About one half of high-mass X-ray binaries host a Be star [an OB star with a viscous decretion (slowly outflowing) disk]. These Be/X-ray binaries exhibit two types of X-ray outbursts (Stella et al. 1986), normal X-ray outbursts (LX~1036−37 erg s−1) and occasional giant X-ray outbursts (LX > 1037 erg s−1). The origin of giant X-ray outbursts is unknown. On the other hand, a half of gamma-ray binaries have a Be star as the optical counterpart. One of these systems [LS I +61 303 (Porb = 26.5 d)] shows the superorbital (1,667 d) modulation in radio through X-ray bands. No consensus has been obtained for its origin. In this paper, we study a possibility that both phenomena are caused by a long-term, cyclic evolution of a highly misaligned Be disk under the influence of a compact object, by performing 3D hydrodynamic simulations. We find that the Be disk cyclically evolves in mildly eccentric, short-period systems. Each cycle consists of the following stages:

1. 1) As the Be disk grows with time, the initially circular disk becomes eccentric by the Kozai-Lidov mechanism.

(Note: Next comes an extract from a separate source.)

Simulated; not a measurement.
{"formula": "KAg2IrF8", "space_group": "P2/m", "property": "orbital make-up of the electronic states", "method": {"name": "r²SCAN, with Löwdin's projections of the states", "program": "our DFT code", "known_error": "In our tests on 61 crystals, our DFT code and VASP agreed within 0.05 eV on a centre and 1 point on a share nine times in ten, but another choice of orbitals often changes a share by 10 to 60% of itself, and typically moves a centre by 0.1 eV, or by 0.3 for an early metal's d and 0.7 for a metal's p."}, "notes": ["Our DFT code projects the states on free atoms' orbitals, made orthogonal by Löwdin's method, and our own script averages over energy, so counts and shares are approximate.", "A shell's centre is the mean energy of the middle 80% of its filled states, over all its element's atoms, and its marks are the means around their 10% and 90% points. Its count includes its share of the bonds, so a formally empty shell has one too.", "What a shell has below the lowest energy that is counted, as in the 2s bands of N, O and F, is left out, so its count can be short.", "Energies are from the Fermi level, and states are counted down to −12 eV, or −17 for K 3p. A shell may have gaps between its marks, so its centre is a mean and needn't be a level. Weight in a distant band can pull a mark far out, and the centre too.", "Densities of states are of both spins, and are converged to about 5%, except beside narrow peaks and in dips. Those at the Fermi level are averaged over about 0.1 eV, so beside a steep edge they take in its tail.", "The empty d shell of K isn't projected on, though those of Ca, Sr and Ba are. So the other atoms' figures take in part of that weight, and can read up to about a fifth higher than they would beside one of those three.", "The rest of the states lies in shells that aren't named, such as most elements' outer s, or in no orbital, as between the atoms. Most metals' empty p shells aren't projected on, so their neighbours' counts and shares take in part of that weight.", "These states are calculated without spin–orbit coupling, which would split Ir 5d.", "The remaining notes are on the crystal's structure and ground state.", "Without a U, r²SCAN can turn an insulating oxide or halide with moments into a metal.", "The magnetic orders were compared without spin–orbit coupling, which is strong on Ir, and can change which is lowest.", "r²SCAN can give a metal moments that are too large, or that the real one lacks, and can choose the wrong order."], "values": {"filled_shells": {"K 3p": {"electrons_per_atom": 6.0, "centre_eV": -11.29, "lower_mark_eV": -11.4, "upper_mark_eV": -11.1}, "Ag 4d": {"electrons_per_atom": 9.7, "centre_eV": -1.97, "lower_mark_eV": -4.1, "upper_mark_eV": -1.0}, "Ir 5d": {"electrons_per_atom": 6.4, "centre_eV": -3.56, "lower_mark_eV": -7.3, "upper_mark_eV": -0.3}, "F 2p": {"electrons_per_atom": 5.6, "centre_eV": -4.35, "lower_mark_eV": -6.7, "upper_mark_eV": -1.8}}, "states_at_the_fermi_level_per_eV_per_atom": 0.13, "mean_states_per_eV_per_atom_in_ranges_from_the_fermi_level": {"−1.5 to 0 eV": 0.73, "−0.3 to 0 eV": 0.39, "0 to 0.3 eV": 0.18, "0 to 1.5 eV": 0.11}, "shares_at_the_fermi_level_percent": {"Ag 4d": 39, "F 2p": 34, "Ir 5d": 25, "the rest": 2}, "states_at_the_fermi_level_per_eV_per_atom_of_its_element": {"Ag 4d": 0.31, "Ir 5d": 0.39, "F 2p": 0.066}}, "structure": {"cell": {"a": 4.544, "b": 7.393, "c": 5.38, "beta": 98.87}, "sites": [["K", "1a", 0, 0, 0], ["Ag", "2l", 0.5, 0.2437, 0.5], ["Ir", "1b", 0, 0.5, 0], ["F", "2m", 0.4766, 0, 0.7318], ["F", "2n", 0.3827, 0.5, 0.2324], ["F", "4o", 0.0946, 0.3127, 0.7779]], "relaxed_in": "r²SCAN", "starting_structure": "a calculated one from the Alexandria database"}, "ground_state": {"method": "r²SCAN", "program": "our DFT code", "energy_above_hull_meV_per_atom": 51, "magnetic_order": "ferromagnetic"}, "notes_on_the_results": {"notes": ["Within 1.5 eV of the Fermi level the density of states, per eV and atom and averaged over about 0.1 eV, is highest (1.36) at the lower end of that range. Within 1.5 eV of the Fermi level it is lowest (0.000) at the upper end of that range.", "The remaining notes are on the crystal's structure and ground state.", "Spin–orbit coupling takes the ground state's density of states at the Fermi level from 0.13 to 0.29 per eV per atom."]}, "run_times": {"this_property": ["Our DFT code, r²SCAN single point with density of states (12 atoms, 280 k-points, 1,755-point k-mesh for the density of states, spin-polarised): 7.0 min on 16 vCPUs (Intel Xeon)."]}}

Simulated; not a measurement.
{"material": "amorphous Si₇₉N₁₁H₁₀ at 2.283 g/cm³", "nominal_atomic_percent": {"H": 10.0, "N": 11.0, "Si": 79.0}, "how_its_cells_were_made": "Learned potentials (NEPs) cooled 6 melts of about 105 atoms (starting temperature 2500 to 3100 K) at 5.6 to 380 K/ps, at the stated density. Of several coolings of each, the amorphous one of lowest energy was annealed by the learned potential PET-MAD. The amorphous ones were 5 from NEP89 and 1 from the NEP fitted to PBEsol. VASP, in r²SCAN+rVV10 without spin, then relaxed each glass's atoms at 0 K. Springs hindered gas molecules from forming while it was hot. The density is an input. So fast a quench leaves far more dangling bonds than a real film has, and the composition may really crystallise or unmix.", "cell": "Number 6 of 6. One cell's values scatter about the glass's.", "atoms_in_the_cell": {"H": 11, "N": 11, "Si": 83}, "structure": {"method": "A learned potential's quench, last relaxed in r²SCAN+rVV10 by our DFT code.", "cubic_cell_side_angstrom": 12.199, "positions_angstrom": {"H": [[1.03, 2.97, 12.18], [10.18, 0.29, 11.62], [1.02, 0.7, 11.64], [9.82, 5.02, 11.59], [8.35, 10.82, 11.05], [0.11, 9.67, 10.08], [1.5, 9.1, 1.62], [2.96, 11.62, 7.59], [1.65, 2.15, 10.26], [0.27, 0.34, 9.63], [5.36, 2.87, 8.62]], "N": [[9.18, 10.04, 3.13], [0.34, 11.92, 6.0], [11.1, 8.87, 1.36], [0.98, 9.56, 7.62], [6.36, 3.39, 6.58], [0.23, 2.23, 7.36], [2.54, 10.59, 9.9], [10.21, 0.62, 7.61], [8.56, 7.63, 1.93], [6.55, 6.14, 6.28], [0.39, 11.98, 8.79]], "Si": [[2.81, 1.86, 9.38], [4.57, 6.44, 10.34], [0.79, 11.87, 2.42], [4.39, 5.68, 8.18], [4.38, 4.97, 3.88], [6.43, 4.87, 7.49], [9.43, 2.16, 8.02], [0.04, 5.52, 4.26], [0.63, 7.83, 7.68], [3.7, 8.84, 3.75], [11.93, 0.56, 7.41], [1.29, 6.04, 9.13], [8.11, 6.81, 10.84], [8.88, 4.47, 1.82], [5.19, 3.27, 5.27], [7.01, 10.43, 5.53], [11.37, 5.13, 8.98], [5.7, 6.11, 2.31], [8.62, 4.44, 4.17], [3.54, 1.77, 1.4], [11.75, 0.11, 4.41], [1.22, 4.88, 2.36], [10.65, 7.21, 8.21], [6.53, 9.56, 9.01], [3.4, 11.83, 9.01], [2.82, 3.3, 3.14], [5.83, 2.31, 1.44], [10.55, 2.0, 3.85], [7.68, 4.76, 9.6], [2.73, 10.91, 3.29], [5.73, 11.71, 9.01], [1.35, 8.26, 11.88], [0.98, 10.4, 9.13], [9.57, 7.51, 6.2], [1.94, 2.6, 7.33], [10.41, 2.69, 1.56], [8.26, 2.08, 4.4], [9.33, 1.42, 12.13], [10.76, 3.97, 5.05], [3.07, 2.21, 5.31], [5.08, 7.07, 6.48], [6.95, 0.01, 7.08], [7.4, 9.95, 3.28], [1.4, 6.34, 5.99], [6.25, 10.94, 1.46], [2.43, 6.37, 11.08], [7.29, 7.57, 3.15], [3.67, 10.23, 5.74], [2.37, 4.85, 7.49], [6.65, 4.42, 0.98], [5.79, 4.6, 10.99], [10.92, 7.4, 4.32], [0.02, 3.85, 0.62], [1.23, 10.36, 6.09], [6.09, 8.12, 10.75], [2.74, 10.25, 11.62], [9.13, 9.81, 6.27], [8.72, 10.18, 9.74], [6.55, 1.15, 10.42], [10.27, 10.55, 4.42], [6.05, 1.7, 3.69], [11.27, 5.39, 11.31], [2.23, 6.64, 1.17], [7.59, 2.15, 6.6], [9.18, 6.51, 0.73], [9.87, 8.56, 2.52], [0.24, 9.64, 2.16], [9.1, 11.49, 7.87], [4.52, 12.12, 2.47], [3.36, 6.84, 4.9], [4.94, 9.42, 0.16], [4.87, 2.71, 10.03], [5.55, 9.26, 6.88], [0.07, 9.2, 4.4], [11.19, 7.76, 12.12], [1.99, 0.2, 0.47], [4.23, 7.78, 1.69], [9.88, 8.22, 10.17], [7.83, 6.43, 5.16], [8.5, 2.51, 10.13], [4.02, 0.13, 4.83], [7.14, 0.66, 0.41], [11.18, 3.47, 7.34]]}}, "density": {"method": "It's an input.", "g_per_cm3": 2.28}, "pressure": {"method": "The static pressure at that density, in r²SCAN+rVV10 by our DFT code.", "known_error": "It was within 1.5 GPa of VASP's in 19 films. It depends on the quench, and isn't a prediction of a deposited film's stress.", "gpa": 1.9}, "thermal_conductivity": {"method": "Calculated by the harmonic theory of Allen and Feldman, in r²SCAN+rVV10 without spin, by our plane-wave PAW DFT code. That relaxed the cell's atoms again at its volume, to 0.003 eV/Å, and found its force constants by perturbation theory, at 500 eV and the k-point (¼, ¼, ¼). They were interpolated to 4×4×4 wavevectors, with the long-ranged forces of the Born charges. A mode's diffusivity sums its couplings to the others by the heat flux, and we gave that sum's delta function a Gaussian's standard deviation of 1.2 meV, which is four spacings of the lower half of the modes. The modes have Bose–Einstein statistics, and the structure is frozen at every temperature. Anharmonicity, the long free paths of sound waves, any electrons' heat and a film's interfaces are left out.", "known_error": "It failed its check, and can read far too low. For 17 films of silicon nitride, silicon and carbon at room temperature, it gave a median 0.7 of the measured value, and 0.4 to 1.0 for eight in ten. It told them apart no better than one constant does. Hydrogenated silicon came out at a third of the measured value, and a bulk diamond-like carbon at under a tenth. Three carbon films read 0.8 to 1.5 at room temperature, and 0.4 to 0.9 at 100 K.", "cautions": ["Some of these results are doubtful; see the notes after them."], "at_300_k_w_per_m_k": 0.685, "along_x_y_and_z_at_300_k_w_per_m_k": [0.653, 0.725, 0.677], "by_temperature_w_per_m_k": {"100 K": 0.393, "150 K": 0.525, "200 K": 0.605, "250 K": 0.654, "300 K": 0.685, "400 K": 0.72, "500 K": 0.739, "600 K": 0.749}, "notes_on_the_results": {"cautions": ["In this cell, halving or doubling the Gaussian changes the value at 100 K by 14%."]}}, "dielectric_response": {"method": "Perturbation theory in r²SCAN+rVV10 by our DFT code, on a shifted 2×2×2 mesh, with the ions' part from the harmonic modes at Γ. One soft mode can dominate that part in a cell.", "known_error": "These weren't checked against measurements, and defect levels in a quenched cell's gap can inflate them. In 16 cells the electronic constant was a median 7% above that of a method in VASP, and the static one 11%.", "electronic_dielectric_constant": 13.5, "static_dielectric_constant": 15.6, "mean_born_charges_e": {"H": -0.57, "N": -3.37, "Si": 0.52}}, "run_times": ["r²SCAN+rVV10 relaxation, perturbation theory with a field and Allen–Feldman sums in our DFT code (105 atoms): 1,027 s on 16 vCPUs (AMD EPYC)."]}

2. 2) At some point, the disk is tidally torn off near the base and starts precession.

3. 3) Due to precession, a gap opens between the disk base and mass ejection region, which allows the formation of a new disk in the stellar equatorial plane (see Figure 1).

4. 4) The newly formed disk finally replaces the precessing old disk. Such a cyclic disk evolution has interesting implications for the long-term behavior of high energy emission in Be/X-ray and gamma-ray binaries.